The book that I picked up is called “The Little Book of Hygge” by Meik Wiking. It talks about how Hygge – the art of coziness, intimacy, and pleasure – is built into every aspect of Danish life, which essentially helps the Danes mentally and emotionally weather long, dark winters and brings a sense of warmth and coziness to their rituals and daily living all year round. The word Hygge might actually originate from the word “hug.” I’ve wanted to bring more of the concept of Hygge (pronounced “Hoo-ga”) into my own life this winter, and I’d like to continue it throughout the year.
Hot drinks (especially coffee), candles, soft lighting, nature, music, homemade items, books, yummy food, and small gatherings are some of the main things associated with Hyyge. This works out beautifully for those of us who are introverts! I’ve always preferred hanging out with a few close friends for soulful conversations rather than a large gathering of people where I feel pressured to make small talk. True connection with those we trust is essential to our happiness.

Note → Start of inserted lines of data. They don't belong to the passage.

1. CuPt-ordered In0.5Ga0.5P (space group R3m, #160): CHGNet 0.3.0 (machine-learned potential) (remark: without LO-TO splitting) highest optical phonon frequency at Γ 261 1/cm [observed: In0.5Ga0.5P (alloy, F-43m): highest zone-centre phonon = 372 cm⁻¹ (infrared transmission)]
2. O3-type sodium chromite: MACE-MPA-0 (machine-learned potential) (remark: not the ground state; without LO-TO splitting) highest optical phonon frequency at Γ 497 1/cm
3. MoSSe (space group P-6m2), +1.5% biaxial strain in the (0001) plane, other dimensions held: PBE+D3(BJ) (remark: without LO-TO splitting) highest optical phonon frequency at Γ 448 1/cm [observed: MoSSe (Janus 2H-type monolayer, P3m1): highest zone-centre phonon = 441 cm⁻¹ (monolayer, 298 K, Raman)]
4. MoAl2 (space group P4/mmm), +0.75% biaxial strain in the (001) plane: EAM (force field) (remark: without LO-TO splitting) highest optical phonon frequency at Γ 251 1/cm
5. δ-titanium nitride, +1.5% biaxial strain parallel to (001), zero out-of-plane strain: PET-OMAD-S (machine-learned potential) (remark: without LO-TO splitting) highest optical phonon frequency at Γ 532 1/cm
6. molybdenum disulphide (MoS2), 2D sheet: PET-OMat-S (machine-learned potential) (remark: without LO-TO splitting) highest optical phonon frequency at Γ 460 1/cm
7. cubic gallium arsenide: RPBE+D3 (remark: without LO-TO splitting) highest optical phonon frequency at Γ 257 1/cm [observed: highest zone-centre phonon = 269.1 cm⁻¹ (polycrystal, 295 K, micro-Raman)]
8. Li2CuSb (space group F-43m, #216), ε_biax = +2% in the (001) plane: r2SCAN (remark: without LO-TO splitting) highest optical phonon frequency at Γ 355 1/cm
9. PbSi5Ge6 (space group Cm, #8): SevenNet-l3i5 (machine-learned potential) (remark: without LO-TO splitting) highest optical phonon frequency at Γ 352 1/cm
10. InIr (space group Pm-3m, #221): PBE (remark: without LO-TO splitting) highest optical phonon frequency at Γ 153 1/cm
11. NaNbSe2 (space group P63/mmc, #194), +2.4% biaxial strain parallel to (0001), zero out-of-plane strain: MACE-MPA-0 (machine-learned potential) (remark: without LO-TO splitting) highest optical phonon frequency at Γ 260 1/cm
12. RhAl3 (space group Pm-3m, #221): PBEsol (remark: without LO-TO splitting) highest optical phonon frequency at Γ 367 1/cm
13. ordered Cs0.5Na0.5Cl (space group R-3m, #166), +3% biaxial strain parallel to (0001), zero out-of-plane strain: PBE (remark: without LO-TO splitting) highest optical phonon frequency at Γ 142 1/cm
14. ScGaP2 (space group P3m1): PET-OMAD-S+D3(BJ) (machine-learned potential) (remark: without LO-TO splitting) highest optical phonon frequency at Γ 398 1/cm
15. GaScO3 (space group R-3c, #167), lattice parameters set to InScO3 values: PBEsol (remark: without LO-TO splitting) highest optical phonon frequency at Γ 588 1/cm
16. MgAuAl (space group F-43m, #216), lattice parameters set to LuAuAl values: r2SCAN (remark: without LO-TO splitting) highest optical phonon frequency at Γ 204 1/cm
Simulation summary

| Formula | Symmetry | Theory | Result |
|---|---|---|---|
| cubic FeMn2Ti | F-43m, no. 216 | r2SCAN | local magnetic moment on Ti 0.18 μB; local magnetic moment on Fe 1.34 μB |
| monoclinic ordered ScHf0.25Zr0.75 | C2/m, no. 12 | r2SCAN | local magnetic moment on Hf 0.10 μB |
| U2PS | R-3m | r2SCAN | local magnetic moment on U 2.28 μB; local magnetic moment on P -0.08 μB; local magnetic moment on S -0.05 μB |
| cubic Pu2CeO4 | Fd-3m, no. 227 | r2SCAN+U | local magnetic moment on Ce 1.12 μB; local magnetic moment on O -0.04 μB |
| tetragonal In2ZnTi9 | P4/mmm, no. 123 | r2SCAN | local magnetic moment on Zn -0.05 μB; local magnetic moment on In -0.07 μB |
| MnRhSb | F-43m | r2SCAN | local magnetic moment on Mn 3.94 μB; local magnetic moment on Rh -0.10 μB; local magnetic moment on Sb -0.10 μB |
| Ba7Fe(BO3)6 | R-3 | r2SCAN+U | local magnetic moment on Fe 4.02 μB |
| tetragonal U2SbO2 | I4/mmm, no. 139 | r2SCAN | local magnetic moment on U 2.00 μB; local magnetic moment on Sb -0.10 μB; local magnetic moment on O -0.05 μB |
| rhombohedral Co7Fe2Sc3 | R-3m, no. 166 | r2SCAN | local magnetic moment on Fe 2.81 μB |
| cubic CrAmCmHfO6 | F-43m, no. 216 | r2SCAN+U | local magnetic moment on Cr 2.33 μB; local magnetic moment on Am -6.41 μB; μ_Cm 6.65 μB |
| Zn2NpO2(PO4)2 | C2/m | r2SCAN | local magnetic moment on Np 0.86 μB |
| Ni(UO2)2(PO4)2·12H2O | P-1 | r2SCAN+U+rVV10 | local magnetic moment on Ni 1.74 μB |
| tetragonal CoTi5As2 | I4/mcm, no. 140 | r2SCAN | local magnetic moment on Co 0.68 μB |
| Fe3Rh | Immm | r2SCAN | local magnetic moment on Rh 1.00 μB |
| monoclinic Mn3CrAs4 | P2/m, no. 10 | r2SCAN | local magnetic moment on Cr 3.12 μB |
| monoclinic CeCa2Br6 | C2/m, no. 12 | r2SCAN+rVV10 | local magnetic moment on Ce 1.56 μB |
| rhombohedral Rh2NiV | R-3m, no. 166 | r2SCAN | local magnetic moment on Ni 0.50 μB; local magnetic moment on Rh 0.14 μB |
| tetragonal MnKFr2F6 | I4/mmm, no. 139 | r2SCAN+U | local magnetic moment on Mn 3.31 μB |
| tetragonal Rh2YEuB2N2 | P4mm, no. 99 | r2SCAN | local magnetic moment on Eu 6.40 μB |
| cubic AuFe3N | Pm-3m, no. 221 | r2SCAN | local magnetic moment on Fe 2.58 μB; local magnetic moment on Au 0.08 μB; local magnetic moment on N 0.03 μB |
| monoclinic CsEuN3H6 | C2/c, no. 15 | r2SCAN | local magnetic moment on Eu 6.68 μB |
| tetragonal UFr4Se4 | I-42m, no. 121 | r2SCAN+rVV10 | local magnetic moment on U 1.83 μB; local magnetic moment on Se -0.04 μB |
| tetragonal HfNiAsO6 | P4_2nm, no. 102 | r2SCAN+U | local magnetic moment on Ni 1.18 μB |
| Ba3Fe2AlO9 | P-3m1 | r2SCAN+U | local magnetic moment on Fe 3.54 μB |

DFT results

Formula, Symmetry, Case, Functional, Surface energy per unit area [J/m2]
wurtzite-stannite Cu2MnSe4Si(120) surface, -, "outermost layer CuSe, subsurface MnSe and Se", r2SCAN, 0.25
double perovskite Ca2NiO6W(10-1) surface, -, "outermost layer O, subsurface O", r²SCAN+U, 1.27
monoclinic GeO5SnSr(100) surface, "C2/c, no. 15", "outermost layer O, subsurface O and SrSnGeO", r2SCAN, 0.71
fcc calcium metal(110) surface, "Fm-3m, no. 225", "outermost layer Ca, subsurface Ca", r2SCAN, 0.59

Sometimes we also forget how the simplicity of picking up an actual book, instead of reading on a screen, and experiencing the smell and feel of the pages, can bring us deeper into the experience and relieve us from the noise and distractions of the world.
I’m not one for resolutions around the New Year, but one of my intentions is to return more frequently to the simple things that can help ease anxiety, and small practices that remind me that I’m safe. And hygge is about feeling safe and happy. It’s about more simplicity and slower living. It can look like taking nature walks, creating a mini library in your home, playing board games, having a movie night, savoring a hot drink, making your favorite recipe, or bundling up and watching the night sky. If your nervous system has been in need of some extra love and relaxation, perhaps you may want to consider bringing a little more Hygge into your life. I also see these practices and cultivation of well-being as a salve for anyone in the process of healing, and a gentle way to nourish a grieving heart. I invite you to join me in welcoming more hygge into your life this year.